Hi everyone!!!
With the exception of missing my lovely bride, I am doing very well. Although everything is upside down here, and even though French Dressing is white but tastes the same, I've been able to navigate myself through Swiss life just fine for the first week. I keep myself on the go, so as not to spend much time thinking about the people I miss. My German is serving me well, and I'm able to communicate the basics with the locals, although they have to 'switch' themselves to German, as it is rather seperate from their native 'Swiss German'. My senses have been overloaded. Every one. My ears hear the Swiss tongue backed by a chorus of cowbelles, my tongue experiments with the chocolates, breads, cheeses of the Swiss, not to mention the local beers and the carbonated water. My sense of touch has been violated by the large flies that take bites out of me in the night, as I live next to a farm in Worben currently. But all I have to do to see some neat stuff is look right outside my window:
Friday was Swiss National Day. August 1st. Its pretty much like our 4th of July and seems to be celebrated the same way. Fireworks and grill outs. I think I'll be making a seperate entry for the festivities and right now just write about Avenches and Murten. Being as it was the celebration of the beginning of Switzerland, I thought I'd check out a little relevent history. Avenches (pronounced Avanch I think) was the Roman capital of Helvetica yadda yadda, google it. It was much larger than it is now. The main part of the town is not featured, as I came to see the Roman ruins that lie in the farmlands behind the town, and neglected to photo any of the city newer than 1000 years old.
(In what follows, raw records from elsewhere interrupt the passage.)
First-principles data

Within HSE, monoclinic sodium cadmium manganese chloride (NaCdMnCl5) in C2/c, No. 15 is found to have a computed smallest valence-to-conduction band separation at the same k-point of 4.64 eV.
Within HSE, monoclinic rubidium uranium bromide (Rb4UBr7) in C2/m, No. 12 is found to have a computed smallest valence-to-conduction band separation at the same k-point of 2.65 eV.
triclinic Co2Ti3Sb(PO4)6 in P1, No. 1 was studied in HSE, where its computed smallest valence-to-conduction band separation at the same k-point equals 1.59 eV and its computed E_gap with SO coupling equals 1.57 eV.
Within HSE, rhombohedral cesium americium oxide (Cs8AmO6) in R-3, No. 148 is found to have a computed smallest valence-to-conduction band separation at the same k-point of 1.75 eV.
C14H16O2Pd in C2221 was studied in HSE, where its computed smallest valence-to-conduction band separation at the same k-point equals 3.01 eV and its computed E_gap with SO coupling equals 2.99 eV.
Within HSE, tetragonal sodium copper vanadium selenide (NaCu2VSe4) in P-42m, No. 111 is found to have a computed smallest valence-to-conduction band separation at the same k-point of 1.86 eV and a computed E_gap with SO coupling of 1.63 eV.
Within HSE, orthorhombic lead magnesium manganese fluoride (PbMgMn2F8) in Cmmm, No. 65 is found to have a computed smallest valence-to-conduction band separation at the same k-point of 5.15 eV and a computed E_gap with SO coupling of 4.76 eV.
Within HSE, SrZnOS in P63mc is found to have a computed smallest valence-to-conduction band separation at the same k-point of 3.82 eV and a computed E_gap with SO coupling of 3.81 eV.
Within HSE, LaNdCl6 in P-6 (remark: 4f levels left out) is found to have a computed smallest valence-to-conduction band separation at the same k-point of 5.70 eV.
monoclinic sodium cerium magnesium selenide (Na2CeMgSe4) in P2/m, No. 10 was studied in HSE, where its computed smallest valence-to-conduction band separation at the same k-point equals 1.89 eV, its computed E_gap with SO coupling equals 1.71 eV and its computed lowest direct energy gap with spin–orbit effects equals 1.77 eV.
tetragonal lithium hexafluoroplatinate(IV) in P42/mnm, No. 136 was studied in HSE, where its computed smallest valence-to-conduction band separation at the same k-point equals 4.83 eV, its computed E_gap with SO coupling equals 4.65 eV and its computed lowest direct energy gap with spin–orbit effects equals 4.69 eV.
triclinic yttrium molybdenum oxide (YMo16O44) in P1, No. 1 was studied in r2SCAN+U, where its computed smallest valence-to-conduction band separation at the same k-point equals 0.96 eV.
NaInS2 in R-3m was studied in GW (G0W0 from r2SCAN), where its computed smallest valence-to-conduction band separation at the same k-point equals 3.52 eV, its quasi-particle pole strength at the valence band top equals 0.76, its quasiparticle renormalization factor Z at the CBM equals 0.81, its computed E_gap with SO coupling equals 3.29 eV and its computed lowest direct energy gap with spin–orbit effects equals 3.50 eV. Experiment gives it a band gap of 2.3 eV.
monoclinic sodium titanium vanadium oxide (NaTiVO5) in C2/c, No. 15 was studied in HSE, where its computed smallest valence-to-conduction band separation at the same k-point equals 3.85 eV and its computed E_gap with SO coupling equals 3.85 eV.
Within HSE, monoclinic cadmium gallium telluride (Cd3Ga2Te6) in C2, No. 5 is found to have a computed smallest valence-to-conduction band separation at the same k-point of 1.54 eV, a computed E_gap with SO coupling of 1.26 eV and a computed lowest direct energy gap with spin–orbit effects of 1.26 eV.
Within r2SCAN+U, monoclinic lithium copper fluoride (LiCuF3) in Cc, No. 9 is found to have a computed smallest valence-to-conduction band separation at the same k-point of 2.97 eV.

It was about a 40 minute drive and they speak French here. Here is a street view, and if you look carefully in the backround you can see the Roman wall and Gate. But don't strain your eyes, I have a zoomed in photo below:
The next three photos are of the Coliseum, which according to the tourist signs had a third of the capacity of the one in Rome when it was at its largest. There are stories of seats missing. And most of the seats are reworked as there apparently is an opera that performs here:
Here I took some video of me walking around in this old Roman stuff. Sorry for the lack of clarity, I had to dumb down the video enough so that I could upload it. I'm sure you'll find the dirty cow footage with no problem....
1 comment:
Sounds like you are keeping busy - by the time we visit, you'll be quite the Swiss tourguide/historian. Bern looks pretty cool - the aerial view reminds me of a 1000 piece jigsaw puzzle. Keep the posts coming - glad you found some internet!